• [WHAT YOU SHOULD DO]:
Please repeat each of the records that follow, exactly as written.

• [SUPPLIED MATERIAL]:

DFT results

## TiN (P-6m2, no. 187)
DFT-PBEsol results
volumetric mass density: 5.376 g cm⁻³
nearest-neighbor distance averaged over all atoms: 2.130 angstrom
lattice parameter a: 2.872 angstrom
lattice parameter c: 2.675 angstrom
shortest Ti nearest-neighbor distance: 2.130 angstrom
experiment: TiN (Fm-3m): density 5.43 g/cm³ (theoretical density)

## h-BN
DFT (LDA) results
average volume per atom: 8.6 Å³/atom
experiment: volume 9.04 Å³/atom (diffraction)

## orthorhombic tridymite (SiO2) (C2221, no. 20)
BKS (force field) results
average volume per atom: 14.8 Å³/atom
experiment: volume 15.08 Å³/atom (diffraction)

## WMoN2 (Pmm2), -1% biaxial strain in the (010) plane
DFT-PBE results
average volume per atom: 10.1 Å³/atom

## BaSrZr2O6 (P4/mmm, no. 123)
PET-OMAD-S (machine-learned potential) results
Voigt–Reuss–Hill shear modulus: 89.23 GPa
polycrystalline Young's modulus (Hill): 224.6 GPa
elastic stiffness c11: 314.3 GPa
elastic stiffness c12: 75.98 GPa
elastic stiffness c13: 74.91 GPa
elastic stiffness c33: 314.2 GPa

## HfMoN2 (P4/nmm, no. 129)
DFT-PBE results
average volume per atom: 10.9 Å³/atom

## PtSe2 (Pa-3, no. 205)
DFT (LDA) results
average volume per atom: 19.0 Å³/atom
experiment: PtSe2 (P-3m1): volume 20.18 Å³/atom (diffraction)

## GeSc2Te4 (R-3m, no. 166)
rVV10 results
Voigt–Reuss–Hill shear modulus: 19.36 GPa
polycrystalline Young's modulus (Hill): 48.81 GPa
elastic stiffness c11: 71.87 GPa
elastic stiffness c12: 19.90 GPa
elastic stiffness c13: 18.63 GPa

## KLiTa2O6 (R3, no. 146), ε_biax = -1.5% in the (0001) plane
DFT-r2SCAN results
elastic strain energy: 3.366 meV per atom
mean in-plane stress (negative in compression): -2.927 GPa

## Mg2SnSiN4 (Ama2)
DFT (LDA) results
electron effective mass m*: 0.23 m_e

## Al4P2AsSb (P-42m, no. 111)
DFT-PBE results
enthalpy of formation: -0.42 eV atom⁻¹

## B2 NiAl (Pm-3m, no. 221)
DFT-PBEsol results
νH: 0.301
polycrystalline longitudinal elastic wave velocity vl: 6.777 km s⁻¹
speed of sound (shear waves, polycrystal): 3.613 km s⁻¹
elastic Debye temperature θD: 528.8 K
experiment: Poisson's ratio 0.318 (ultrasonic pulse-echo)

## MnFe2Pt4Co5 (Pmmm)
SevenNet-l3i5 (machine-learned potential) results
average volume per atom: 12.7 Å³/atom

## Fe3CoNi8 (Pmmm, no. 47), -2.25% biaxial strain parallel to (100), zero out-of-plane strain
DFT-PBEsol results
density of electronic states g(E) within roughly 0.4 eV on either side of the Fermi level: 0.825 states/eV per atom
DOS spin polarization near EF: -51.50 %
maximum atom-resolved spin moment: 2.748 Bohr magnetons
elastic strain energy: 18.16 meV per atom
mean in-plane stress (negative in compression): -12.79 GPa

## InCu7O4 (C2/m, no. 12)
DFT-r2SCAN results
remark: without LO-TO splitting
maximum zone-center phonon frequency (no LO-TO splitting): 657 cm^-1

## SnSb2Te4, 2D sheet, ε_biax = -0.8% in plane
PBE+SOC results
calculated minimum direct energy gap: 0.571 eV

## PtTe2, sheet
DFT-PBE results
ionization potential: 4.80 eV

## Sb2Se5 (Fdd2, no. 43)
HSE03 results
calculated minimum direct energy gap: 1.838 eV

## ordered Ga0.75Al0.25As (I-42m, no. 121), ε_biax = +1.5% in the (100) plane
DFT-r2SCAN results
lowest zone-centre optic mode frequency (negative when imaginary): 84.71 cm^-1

• [EXERCISE RESULT]:
DFT results

## TiN (P-6m2, no. 187)
DFT-PBEsol results
volumetric mass density: 5.376 g cm⁻³
nearest-neighbor distance averaged over all atoms: 2.130 angstrom
lattice parameter a: 2.872 angstrom
lattice parameter c: 2.675 angstrom
shortest Ti nearest-neighbor distance: 2.130 angstrom
experiment: TiN (Fm-3m): density 5.43 g/cm³ (theoretical density)

## h-BN
DFT (LDA) results
average volume per atom: 8.6 Å³/atom
experiment: volume 9.04 Å³/atom (diffraction)

## orthorhombic tridymite (SiO2) (C2221, no. 20)
BKS (force field) results
average volume per atom: 14.8 Å³/atom
experiment: volume 15.08 Å³/atom (diffraction)

## WMoN2 (Pmm2), -1% biaxial strain in the (010) plane
DFT-PBE results
average volume per atom: 10.1 Å³/atom

## BaSrZr2O6 (P4/mmm, no. 123)
PET-OMAD-S (machine-learned potential) results
Voigt–Reuss–Hill shear modulus: 89.23 GPa
polycrystalline Young's modulus (Hill): 224.6 GPa
elastic stiffness c11: 314.3 GPa
elastic stiffness c12: 75.98 GPa
elastic stiffness c13: 74.91 GPa
elastic stiffness c33: 314.2 GPa

## HfMoN2 (P4/nmm, no. 129)
DFT-PBE results
average volume per atom: 10.9 Å³/atom

## PtSe2 (Pa-3, no. 205)
DFT (LDA) results
average volume per atom: 19.0 Å³/atom
experiment: PtSe2 (P-3m1): volume 20.18 Å³/atom (diffraction)

## GeSc2Te4 (R-3m, no. 166)
rVV10 results
Voigt–Reuss–Hill shear modulus: 19.36 GPa
polycrystalline Young's modulus (Hill): 48.81 GPa
elastic stiffness c11: 71.87 GPa
elastic stiffness c12: 19.90 GPa
elastic stiffness c13: 18.63 GPa

## KLiTa2O6 (R3, no. 146), ε_biax = -1.5% in the (0001) plane
DFT-r2SCAN results
elastic strain energy: 3.366 meV per atom
mean in-plane stress (negative in compression): -2.927 GPa

## Mg2SnSiN4 (Ama2)
DFT (LDA) results
electron effective mass m*: 0.23 m_e

## Al4P2AsSb (P-42m, no. 111)
DFT-PBE results
enthalpy of formation: -0.42 eV atom⁻¹

## B2 NiAl (Pm-3m, no. 221)
DFT-PBEsol results
νH: 0.301
polycrystalline longitudinal elastic wave velocity vl: 6.777 km s⁻¹
speed of sound (shear waves, polycrystal): 3.613 km s⁻¹
elastic Debye temperature θD: 528.8 K
experiment: Poisson's ratio 0.318 (ultrasonic pulse-echo)

## MnFe2Pt4Co5 (Pmmm)
SevenNet-l3i5 (machine-learned potential) results
average volume per atom: 12.7 Å³/atom

## Fe3CoNi8 (Pmmm, no. 47), -2.25% biaxial strain parallel to (100), zero out-of-plane strain
DFT-PBEsol results
density of electronic states g(E) within roughly 0.4 eV on either side of the Fermi level: 0.825 states/eV per atom
DOS spin polarization near EF: -51.50 %
maximum atom-resolved spin moment: 2.748 Bohr magnetons
elastic strain energy: 18.16 meV per atom
mean in-plane stress (negative in compression): -12.79 GPa

## InCu7O4 (C2/m, no. 12)
DFT-r2SCAN results
remark: without LO-TO splitting
maximum zone-center phonon frequency (no LO-TO splitting): 657 cm^-1

## SnSb2Te4, 2D sheet, ε_biax = -0.8% in plane
PBE+SOC results
calculated minimum direct energy gap: 0.571 eV

## PtTe2, sheet
DFT-PBE results
ionization potential: 4.80 eV

## Sb2Se5 (Fdd2, no. 43)
HSE03 results
calculated minimum direct energy gap: 1.838 eV

## ordered Ga0.75Al0.25As (I-42m, no. 121), ε_biax = +1.5% in the (100) plane
DFT-r2SCAN results
lowest zone-centre optic mode frequency (negative when imaginary): 84.71 cm^-1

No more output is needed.